Can We Take Yesterday’s GDP Figures at Face Value?
Aug 29th, 2008 | By Contrarian Profits | Category: Featured, Financial News“U.S. stocks strike solid gains on second-quarter GDP,” ran a gleeful headline yesterday on MarketWatch.
“Investors, showing no sign of concern about the outlook, took the GDP report at face value and pushed stocks up sharply on the news,” ran another breathless piece of editorial, following data that showed U.S. GDP up 3.3% in the second quarter.
But as Addison Wiggan and Ian Mathias pointed out yesterday in Agora Financial’s 5. Min Forecast, the government’s stimulus check program and a weaker dollar were partly responsible…
Government stimulus checks helped boost second-quarter GDP up 3.3%. That’s nearly double the Commerce Department’s initial projection. A weak dollar also helped U.S. exports rise. They’re up 13%… 4 points higher than the expected 9%.
And for every bit of good news, says the 5, there’s a litany of scary data close behind…
Bankruptcy filings, for example, were up 29% in June, year over year. Total filings for the 12-month period rang in just under 1 million.
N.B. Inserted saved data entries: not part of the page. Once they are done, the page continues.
Relaxed structures: Ta2BP

One point defect at a time was put into Ta2BP: Ta vacancy; O interstitial; C interstitial. The perfect cell has 28 atoms. Its lattice was held, and the atoms relaxed.

Ta2BP (R-3m), relaxed in r2SCAN:
{"group": "R-3m", "cell": {"a": 3.36, "c": 17.325}, "sites": [["B", "3a", 0, 0, 0], ["P", "3b", 0, 0, 0.5], ["Ta", "6c", 0, 0, 0.2646]]}

A neutral Ta vacancy in Ta2BP (R-3m), 28-atom cell, relaxed in r2SCAN:
{"group": "R3", "cell": {"a": 8.89, "c": 17.325}, "sites": [["B", "3a", 0, 0, 0.7157], ["B", "9b", 0.0466, 0.2388, 0.3805], ["B", "9b", 0.1375, 0.7138, 0.7137], ["P", "3a", 0, 0, 0.2132], ["P", "9b", 0.0495, 0.2404, 0.8802], ["P", "9b", 0.149, 0.7193, 0.2141], ["Ta", "3a", 0, 0, 0.4492], ["Ta", "9b", 0.0429, 0.2296, 0.1146], ["Ta", "9b", 0.0516, 0.2387, 0.646], ["Ta", "9b", 0.1405, 0.7125, 0.9773], ["Ta", "9b", 0.1515, 0.7219, 0.4547]]}

A neutral Ta vacancy in Ta2BP (R-3m), 28-atom cell, relaxed in PBEsol:
{"group": "R3", "cell": {"a": 8.819, "c": 17.282}, "sites": [["B", "3a", 0, 0, 0.2843], ["B", "9b", 0.0463, 0.8062, 0.9537], ["B", "9b", 0.141, 0.4275, 0.2861], ["P", "3a", 0, 0, 0.7866], ["P", "9b", 0.0528, 0.8157, 0.4527], ["P", "9b", 0.1449, 0.43, 0.7856], ["Ta", "3a", 0, 0, 0.5507], ["Ta", "9b", 0.0462, 0.8085, 0.6897], ["Ta", "9b", 0.0537, 0.8164, 0.2123], ["Ta", "9b", 0.1457, 0.4358, 0.5511], ["Ta", "9b", 0.146, 0.4284, 0.0211]]}

A neutral O interstitial in Ta2BP (R-3m), 28-atom cell, relaxed in r2SCAN:
{"group": "R3", "cell": {"a": 8.89, "c": 17.325}, "sites": [["B", "3a", 0, 0, 0.009], ["B", "9b", 0.0454, 0.2364, 0.665], ["B", "9b", 0.144, 0.7142, 0.9979], ["O", "3a", 0, 0, 0.9274], ["P", "3a", 0, 0, 0.4984], ["P", "9b", 0.0478, 0.2393, 0.1646], ["P", "9b", 0.1425, 0.7198, 0.4948], ["Ta", "3a", 0, 0, 0.2616], ["Ta", "3a", 0, 0, 0.7336], ["Ta", "9b", 0.0496, 0.2357, 0.3997], ["Ta", "9b", 0.0506, 0.2546, 0.9299], ["Ta", "9b", 0.1345, 0.7143, 0.7358], ["Ta", "9b", 0.1396, 0.7115, 0.2624]]}

A neutral O interstitial in Ta2BP (R-3m), 28-atom cell, relaxed in PBEsol:
{"group": "R3", "cell": {"a": 8.819, "c": 17.282}, "sites": [["B", "3a", 0, 0, 0.9917], ["B", "9b", 0.0471, 0.8108, 0.6684], ["B", "9b", 0.1423, 0.4308, 0.0016], ["O", "3a", 0, 0, 0.0739], ["P", "3a", 0, 0, 0.5014], ["P", "9b", 0.0524, 0.8094, 0.1714], ["P", "9b", 0.1432, 0.4277, 0.5024], ["Ta", "3a", 0, 0, 0.2661], ["Ta", "3a", 0, 0, 0.7385], ["Ta", "9b", 0.0445, 0.806, 0.4045], ["Ta", "9b", 0.0483, 0.8022, 0.9308], ["Ta", "9b", 0.1292, 0.4115, 0.7373], ["Ta", "9b", 0.1464, 0.4306, 0.2663]]}

A neutral C interstitial in Ta2BP (R-3m), 28-atom cell, relaxed in r2SCAN:
29
Lattice="5.0402 0.97 5.775 -3.3601 3.8799 5.775 -1.6801 -4.8499 5.775" pbc="T T T"
Ta 0.05 0.041 4.597
Ta -1.752 2.844 4.78
B 0.044 -1.893 5.727
B 1.708 0.978 5.772
B -1.657 0.904 5.851
B -3.388 3.402 6.342
Ta -0.055 -3.813 6.893
Ta -1.625 -1.016 6.948
Ta 1.696 -0.98 6.994
Ta 0.047 1.934 7.016
Ta -3.37 1.545 7.182
P 3.388 0.251 8.55
P 1.637 -2.96 8.63
P -1.804 -2.903 8.675
P -3.342 -0.299 8.745
P 0.008 -0.004 8.656
P 1.778 2.923 8.662
P -1.633 2.975 8.685
Ta 3.38 -1.618 10.165
Ta -0.053 -1.938 10.302
Ta -1.691 0.989 10.308
Ta 1.639 1.003 10.359
Ta 0.068 3.85 10.443
C 3.36 -3.388 11.065
B -1.717 -0.969 11.549
B 1.661 -0.902 11.454
B -0.031 1.896 11.574
Ta 1.706 -2.808 12.575
Ta -0.05 -0.042 12.712

A neutral C interstitial in Ta2BP (R-3m), 28-atom cell, relaxed in PBEsol:
29
Lattice="4.9997 0.9622 5.7606 -3.3331 3.8487 5.7606 -1.6666 -4.8109 5.7606" pbc="T T T"
Ta 0.045 0.044 4.593
Ta -1.753 2.812 4.81
B 0.05 -1.875 5.705
B 1.691 0.971 5.758
B -1.643 0.885 5.858
B -3.376 3.377 6.383
Ta -0.057 -3.762 6.883
Ta -1.611 -1.027 6.934
Ta 1.692 -0.972 6.992
Ta 0.053 1.928 7.024
Ta -3.344 1.5 7.197
P 3.39 0.285 8.506
P 1.639 -2.956 8.613
P 0.009 -0.006 8.63
P 1.807 2.923 8.638
P -1.847 -2.884 8.661
P -3.322 -0.36 8.73
P -1.634 2.976 8.65
Ta 3.362 -1.611 10.111
Ta -0.065 -1.932 10.247
Ta -1.68 0.987 10.259
Ta 1.63 1.012 10.315
Ta 0.076 3.819 10.415
C 3.335 -3.372 11.052
B 1.65 -0.885 11.388
B -1.708 -0.957 11.516
B -0.029 1.882 11.54
Ta 1.686 -2.758 12.515
Ta -0.046 -0.044 12.662

Relaxed structures: MgY2ScC

In MgY2ScC, every Mg atom was replaced by Zn, Ag or Cd. Each began in the structure of MgY2ScC, and the atoms and the lattice relaxed within its symmetry.

MgY2ScC (P4/mmm), relaxed in r2SCAN+SOC (our DFT code):
{"group": "P4/mmm", "cell": {"a": 5.039, "c": 4.535}, "sites": [["C", "1b", 0, 0, 0.5], ["Mg", "1c", 0.5, 0.5, 0], ["Sc", "1a", 0, 0, 0], ["Y", "2e", 0, 0.5, 0.5]]}

MgY2ScC (P4/mmm), relaxed in OFR2 (VASP):
{"group": "P4/mmm", "cell": {"a": 4.999, "c": 4.514}, "sites": [["C", "1b", 0, 0, 0.5], ["Mg", "1c", 0.5, 0.5, 0], ["Sc", "1a", 0, 0, 0], ["Y", "2e", 0, 0.5, 0.5]]}

ZnY2ScC (P4/mmm), unstable to distortion according to a learned potential, relaxed in PBEsol (our DFT code):
{"group": "P4/mmm", "cell": {"a": 4.882, "c": 4.371}, "sites": [["C", "1b", 0, 0, 0.5], ["Sc", "1a", 0, 0, 0], ["Y", "2e", 0, 0.5, 0.5], ["Zn", "1c", 0.5, 0.5, 0]]}

ZnY2ScC (P4/mmm), unstable to distortion according to a learned potential, relaxed in r2SCAN+SOC (our DFT code):
{"group": "P4/mmm", "cell": {"a": 4.934, "c": 4.415}, "sites": [["C", "1b", 0, 0, 0.5], ["Sc", "1a", 0, 0, 0], ["Y", "2e", 0, 0.5, 0.5], ["Zn", "1c", 0.5, 0.5, 0]]}

ZnY2ScC (P4/mmm), unstable to distortion according to a learned potential, relaxed in OFR2 (VASP):
{"group": "P4/mmm", "cell": {"a": 4.894, "c": 4.396}, "sites": [["C", "1b", 0, 0, 0.5], ["Sc", "1a", 0, 0, 0], ["Y", "2e", 0, 0.5, 0.5], ["Zn", "1c", 0.5, 0.5, 0]]}

ZnY2ScC (P4/mmm), unstable to distortion according to a learned potential, relaxed in HSE06 (our DFT code):
{"group": "P4/mmm", "cell": {"a": 4.952, "c": 4.409}, "sites": [["C", "1b", 0, 0, 0.5], ["Sc", "1a", 0, 0, 0], ["Y", "2e", 0, 0.5, 0.5], ["Zn", "1c", 0.5, 0.5, 0]]}

AgY2ScC (P4/mmm), unstable to distortion according to a learned potential, relaxed in PBEsol (our DFT code):
{"group": "P4/mmm", "cell": {"a": 4.891, "c": 4.382}, "sites": [["Ag", "1c", 0.5, 0.5, 0], ["C", "1b", 0, 0, 0.5], ["Sc", "1a", 0, 0, 0], ["Y", "2e", 0, 0.5, 0.5]]}

AgY2ScC (P4/mmm), unstable to distortion according to a learned potential, relaxed in r2SCAN+SOC (our DFT code):
{"group": "P4/mmm", "cell": {"a": 4.948, "c": 4.425}, "sites": [["Ag", "1c", 0.5, 0.5, 0], ["C", "1b", 0, 0, 0.5], ["Sc", "1a", 0, 0, 0], ["Y", "2e", 0, 0.5, 0.5]]}

AgY2ScC (P4/mmm), unstable to distortion according to a learned potential, relaxed in OFR2 (VASP):
{"group": "P4/mmm", "cell": {"a": 4.908, "c": 4.404}, "sites": [["Ag", "1c", 0.5, 0.5, 0], ["C", "1b", 0, 0, 0.5], ["Sc", "1a", 0, 0, 0], ["Y", "2e", 0, 0.5, 0.5]]}

AgY2ScC (P4/mmm), unstable to distortion according to a learned potential, relaxed in HSE06 (our DFT code):
{"group": "P4/mmm", "cell": {"a": 4.958, "c": 4.43}, "sites": [["Ag", "1c", 0.5, 0.5, 0], ["C", "1b", 0, 0, 0.5], ["Sc", "1a", 0, 0, 0], ["Y", "2e", 0, 0.5, 0.5]]}

CdY2ScC (P4/mmm), unstable to distortion according to a learned potential, relaxed in PBEsol (our DFT code):
{"group": "P4/mmm", "cell": {"a": 4.929, "c": 4.425}, "sites": [["C", "1b", 0, 0, 0.5], ["Cd", "1c", 0.5, 0.5, 0], ["Sc", "1a", 0, 0, 0], ["Y", "2e", 0, 0.5, 0.5]]}

CdY2ScC (P4/mmm), unstable to distortion according to a learned potential, relaxed in r2SCAN+SOC (our DFT code):
{"group": "P4/mmm", "cell": {"a": 4.986, "c": 4.468}, "sites": [["C", "1b", 0, 0, 0.5], ["Cd", "1c", 0.5, 0.5, 0], ["Sc", "1a", 0, 0, 0], ["Y", "2e", 0, 0.5, 0.5]]}

CdY2ScC (P4/mmm), unstable to distortion according to a learned potential, relaxed in OFR2 (VASP):
{"group": "P4/mmm", "cell": {"a": 4.945, "c": 4.452}, "sites": [["C", "1b", 0, 0, 0.5], ["Cd", "1c", 0.5, 0.5, 0], ["Sc", "1a", 0, 0, 0], ["Y", "2e", 0, 0.5, 0.5]]}

CdY2ScC (P4/mmm), unstable to distortion according to a learned potential, relaxed in HSE06 (our DFT code):
{"group": "P4/mmm", "cell": {"a": 5.0, "c": 4.455}, "sites": [["C", "1b", 0, 0, 0.5], ["Cd", "1c", 0.5, 0.5, 0], ["Sc", "1a", 0, 0, 0], ["Y", "2e", 0, 0.5, 0.5]]}

AgY2ScC (P4/mmm), held on the lattice of MgY2ScC, relaxed in r2SCAN (our DFT code):
{"group": "P4/mmm", "cell": {"a": 5.041, "c": 4.533}, "sites": [["Ag", "1c", 0.5, 0.5, 0], ["C", "1b", 0, 0, 0.5], ["Sc", "1a", 0, 0, 0], ["Y", "2e", 0, 0.5, 0.5]]}

AgY2ScC (P4/mmm), held on the lattice of MgY2ScC, relaxed in PBEsol (our DFT code):
{"group": "P4/mmm", "cell": {"a": 4.984, "c": 4.481}, "sites": [["Ag", "1c", 0.5, 0.5, 0], ["C", "1b", 0, 0, 0.5], ["Sc", "1a", 0, 0, 0], ["Y", "2e", 0, 0.5, 0.5]]}

AgY2ScC (P4/mmm), held on the lattice of MgY2ScC, relaxed in r2SCAN+SOC (our DFT code):
{"group": "P4/mmm", "cell": {"a": 5.039, "c": 4.535}, "sites": [["Ag", "1c", 0.5, 0.5, 0], ["C", "1b", 0, 0, 0.5], ["Sc", "1a", 0, 0, 0], ["Y", "2e", 0, 0.5, 0.5]]}

AgY2ScC (P4/mmm), held on the lattice of MgY2ScC, relaxed in OFR2 (VASP):
{"group": "P4/mmm", "cell": {"a": 4.999, "c": 4.512}, "sites": [["Ag", "1c", 0.5, 0.5, 0], ["C", "1b", 0, 0, 0.5], ["Sc", "1a", 0, 0, 0], ["Y", "2e", 0, 0.5, 0.5]]}

AgY2ScC (P4/mmm), held on the lattice of MgY2ScC, relaxed in HSE06 (our DFT code):
{"group": "P4/mmm", "cell": {"a": 5.044, "c": 4.52}, "sites": [["Ag", "1c", 0.5, 0.5, 0], ["C", "1b", 0, 0, 0.5], ["Sc", "1a", 0, 0, 0], ["Y", "2e", 0, 0.5, 0.5]]}

Relaxed structures from a DFT study of Sc on Ce's site in CeO2 (Fm-3m)

They can include metastable forms and reference structures, such as a clean host or a free molecule. Learned potentials proposed many of the starting structures, and made any amorphous part.

A periodic cell (Ce19O40Sc, net moment 1 μB), relaxed in DD-RSH-CAM:
60
Lattice="-2.7188 5.4377 8.1565 8.1565 5.4377 2.7188 -8.1565 5.4377 -2.7188" pbc="T T T"
O -4.089 6.793 -1.355
O -4.058 4.061 -1.34
O -6.7 6.914 -1.261
Ce -2.654 2.664 0.001
Ce -5.389 5.355 0.027
Ce 0.009 5.45 0.014
Ce -2.728 8.152 0.01
O -1.367 9.505 1.307
O 1.354 9.61 1.35
O -4.065 4.064 1.373
O -1.36 4.072 1.382
O 1.366 4.13 1.364
O -6.789 6.808 1.355
O -4.065 6.784 1.38
O -1.349 6.789 1.392
O 4.076 6.793 1.369
O 1.356 6.857 1.351
O -4.091 9.511 1.353
Ce 2.718 5.449 2.723
Ce -2.722 5.454 2.737
Ce -5.443 8.166 2.72
Ce 0.014 8.208 2.691
Ce -2.669 10.859 2.692
Ce -0.06 2.768 2.76
O 6.941 6.77 4.049
O -1.335 9.545 4.043
O -1.372 4.102 4.094
O 1.339 4.093 4.106
O -4.072 6.799 4.084
O -1.35 6.819 4.15
O 1.404 6.807 4.069
O 4.16 6.79 4.087
O -9.572 9.518 4.083
O -6.818 9.547 4.103
O -4.075 9.512 4.09
O 1.383 9.516 4.072
O -4.089 12.231 4.085
O -1.367 12.264 4.072
Ce 2.744 8.145 5.437
Ce -5.424 10.872 5.442
Ce 0.014 10.906 5.427
Ce -0.028 5.455 5.489
Ce -2.715 8.133 5.476
Ce -2.73 13.604 5.457
O -4.08 6.738 6.79
O 1.355 6.824 6.789
O -4.053 9.491 6.816
O -1.337 9.52 6.776
O 1.364 9.534 6.776
O 4.079 9.516 6.807
O -4.084 12.224 6.812
O -1.363 12.234 6.796
O 1.358 12.262 6.791
O -1.387 6.783 6.926
Ce 0.036 8.2 8.088
Ce 2.716 10.892 8.163
Ce -0.03 13.641 8.162
O 1.37 9.517 9.501
O 4.08 9.515 9.525
Sc 5.277 10.717 10.711

A periodic cell (Ce19O40Sc, charge -1), relaxed in DD-RSH-CAM:
60
Lattice="-2.7188 5.4377 8.1565 8.1565 5.4377 2.7188 -8.1565 5.4377 -2.7188" pbc="T T T"
O -6.811 6.778 -1.381
Sc 0.016 0.017 0.01
Ce -2.693 2.688 0.002
Ce -5.448 5.437 -0.031
Ce 0 5.438 0.001
Ce -2.693 8.19 0.002
O -6.793 6.793 1.345
O 1.352 9.528 1.347
O -4.075 4.071 1.366
O -1.355 4.077 1.36
O 1.359 4.072 1.356
O 4.081 4.083 1.373
O -4.074 6.803 1.37
O -1.353 6.803 1.359
O 1.359 6.8 1.356
O 4.085 6.797 1.37
O -4.067 9.522 1.363
O -1.344 9.532 1.351
Ce 0 2.688 2.696
Ce -2.727 5.439 2.712
Ce 2.712 5.439 2.728
Ce -5.437 8.157 2.719
Ce 0.002 8.189 2.695
Ce -2.685 10.875 2.707
O -1.369 4.08 4.084
O 1.368 4.073 4.077
O -4.08 6.793 4.091
O -1.37 6.795 4.085
O 1.369 6.806 4.076
O 4.091 6.791 4.082
O 6.814 6.788 4.07
O -9.53 9.533 4.091
O -6.806 9.522 4.076
O -4.086 9.511 4.081
O -1.348 9.518 4.075
O 1.363 9.523 4.069
O -4.087 12.243 4.082
O -1.347 12.233 4.076
Ce 2.72 8.157 5.438
Ce -5.43 10.876 5.43
Ce 0.009 10.877 5.445
Ce -0.031 5.438 5.451
Ce -2.72 8.126 5.463
Ce -2.722 13.627 5.464
O -4.065 6.782 6.816
O -1.373 6.787 6.808
O 1.35 6.791 6.795
O -6.8 9.519 6.786
O -4.076 9.511 6.802
O -1.362 9.515 6.799
O 1.358 9.509 6.79
O 4.077 9.524 6.805
O -6.802 12.236 6.787
O -4.077 12.235 6.803
O -1.363 12.241 6.799
O 1.356 12.242 6.787
Ce -0.022 8.127 8.154
Ce 2.734 10.874 8.191
Ce -0.023 13.626 8.155
O 4.082 9.521 9.523

A periodic cell (Ce19O40Sc, net moment 1 μB), relaxed in DD-RSH-CAM:
60
Lattice="-2.7188 5.4377 8.1565 8.1565 5.4377 2.7188 -8.1565 5.4377 -2.7188" pbc="T T T"
O -6.837 6.747 -1.616
O -4.084 6.811 -1.352
Ce -2.693 2.68 -0.006
Ce -5.412 5.39 -0.033
Ce 0.015 5.443 0.007
Ce -2.701 8.175 0.02
Sc -0.118 10.751 0.013
O -6.792 6.799 1.188
O -1.343 9.532 1.329
O -4.079 4.088 1.359
O -1.356 4.077 1.351
O 1.374 4.069 1.376
O 4.106 4.096 1.369
O -4.07 6.794 1.382
O -1.353 6.803 1.428
O 1.358 6.785 1.35
O -4.074 9.518 1.366
O 1.347 9.494 1.37
Ce -0.045 2.719 2.681
Ce -2.725 5.446 2.74
Ce 2.715 5.454 2.724
Ce -5.437 8.152 2.694
Ce 0.019 8.182 2.72
Ce -2.694 10.886 2.706
O -1.354 9.528 4.047
O -1.344 4.066 4.054
O 1.353 4.091 4.106
O -4.077 6.808 4.08
O 1.375 6.8 4.066
O 4.083 6.801 4.07
O 6.791 6.781 4.084
O -9.523 9.508 4.068
O -6.797 9.532 4.086
O -4.083 9.5 4.095
O 1.369 9.518 4.091
O -4.085 12.236 4.09
O -1.352 12.244 4.085
O -1.367 6.792 4.239
Ce 2.731 8.155 5.44
Ce -5.435 10.889 5.435
Ce 0.003 10.887 5.416
Ce 0.012 5.398 5.462
Ce -2.757 8.174 5.463
Ce -2.715 13.62 5.47
O 1.358 12.251 6.714
O -4.085 6.797 6.795
O 1.354 6.812 6.783
O -6.797 9.524 6.792
O -4.075 9.524 6.798
O -1.344 9.525 6.776
O 1.379 9.528 6.799
O 4.094 9.528 6.814
O -4.077 12.243 6.831
O -1.363 12.235 6.803
O -1.394 6.771 7.026
Ce -0.034 13.62 8.147
Ce 0.052 8.207 8.156
Ce 2.749 10.901 8.177
O 4.097 9.537 9.545
O 1.358 12.244 9.495

A periodic cell (Ce19O40Sc, charge +2, atomic moments summing to 0.9 μB), relaxed in r2SCAN:
60
Lattice="-2.7188 5.4377 8.1565 8.1565 5.4377 2.7188 -8.1565 5.4377 -2.7188" pbc="T T T"
O -7.418 6.721 -1.444
O -4.066 4.09 -1.337
O -4.336 6.819 -1.347
Ce -2.732 2.756 -0.079
Ce -0.014 5.437 0.01
Ce -2.739 8.168 0.02
Ce -5.419 5.379 0.053
O -0.612 1.256 1.258
O -4.091 4.073 1.335
O 1.35 6.795 1.34
O -6.781 6.86 1.285
O -1.371 9.577 1.293
O 1.345 9.568 1.31
O -1.369 4.024 1.394
O 1.391 4.044 1.404
O -4.067 6.774 1.395
O -1.354 6.807 1.375
O -4.104 9.494 1.381
Ce -2.72 5.465 2.736
Ce 2.762 5.474 2.717
Ce 0.014 8.197 2.684
Ce -5.437 8.155 2.751
Ce -2.753 10.771 2.786
Ce 0.009 2.939 2.908
O -1.375 12.277 3.978
O -1.372 4.157 4.133
O -4.066 6.784 4.131
O -1.318 6.839 4.115
O 4.35 6.78 4.071
O 1.475 6.855 4.058
O -9.553 9.477 4.059
O -4.086 9.486 4.103
O -1.364 9.528 4.081
O -6.817 9.553 4.117
O 1.357 9.556 4.072
O -4.1 12.186 4.083
O 1.364 4.172 4.152
Ce 2.758 8.164 5.433
Ce -5.473 10.878 5.442
Ce -0.007 10.904 5.413
Ce -2.756 13.563 5.423
Ce -0.007 5.512 5.509
Ce -2.704 8.104 5.5
O 1.375 6.857 6.802
O -4.073 9.489 6.806
O -1.35 9.515 6.804
O 1.362 9.55 6.783
O 4.079 9.498 6.772
O -4.185 12.2 6.819
O -1.412 12.208 6.758
O 1.338 12.26 6.761
O -4.074 6.714 6.898
O -1.357 6.759 6.889
Sc -2.743 16.006 7.914
Ce 0.041 8.245 8.088
Ce -0.04 13.616 8.14
Ce 2.736 10.887 8.173
O 4.098 9.456 9.482
O 1.391 9.553 9.515
O 1.345 12.275 9.498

And here’s a curious bit of data for both Buffett and Greenspan, champions of the “American productivity” school of euphorinomics: Between 2000-2007, U.S. worker productivity increased 18%, but salaries declined, on average, $2,000.
Despite producing an average of 2.5% more geegaws each year, the median inflation-adjusted family has fallen over the past seven years, from $58,000 to $56,000. “It’s a compelling example of a large disconnect,” says Jared Bernstein of the Economic Policy Institute. “Americans aren’t being rewarded for their productivity.”
And as Strategic Investment editor Dan Amoss said in an earlier post about bond king Bill Gross’s plea to Barack Obama to boost the budget deficit to $1 trillion, GDP figures are not necessarily a foolproof measure of the health of the economy…
I’ve always been skeptical of GDP as a measure of economic progress. It treats dollars spent and dollars invested equally (a dollar invested adds to capital formation, while a dollar spent subtracts from it). The GDP equation also treats government spending as a good thing. It is not. Aside from spending on the occasional “public good,” it just sucks capital out of the efficient, adaptive private sector and doles it out to politically powerful voting blocks.
For the sake of U.S. stocks, let’s just hope investors keep on taking those GDP figures at “face value.”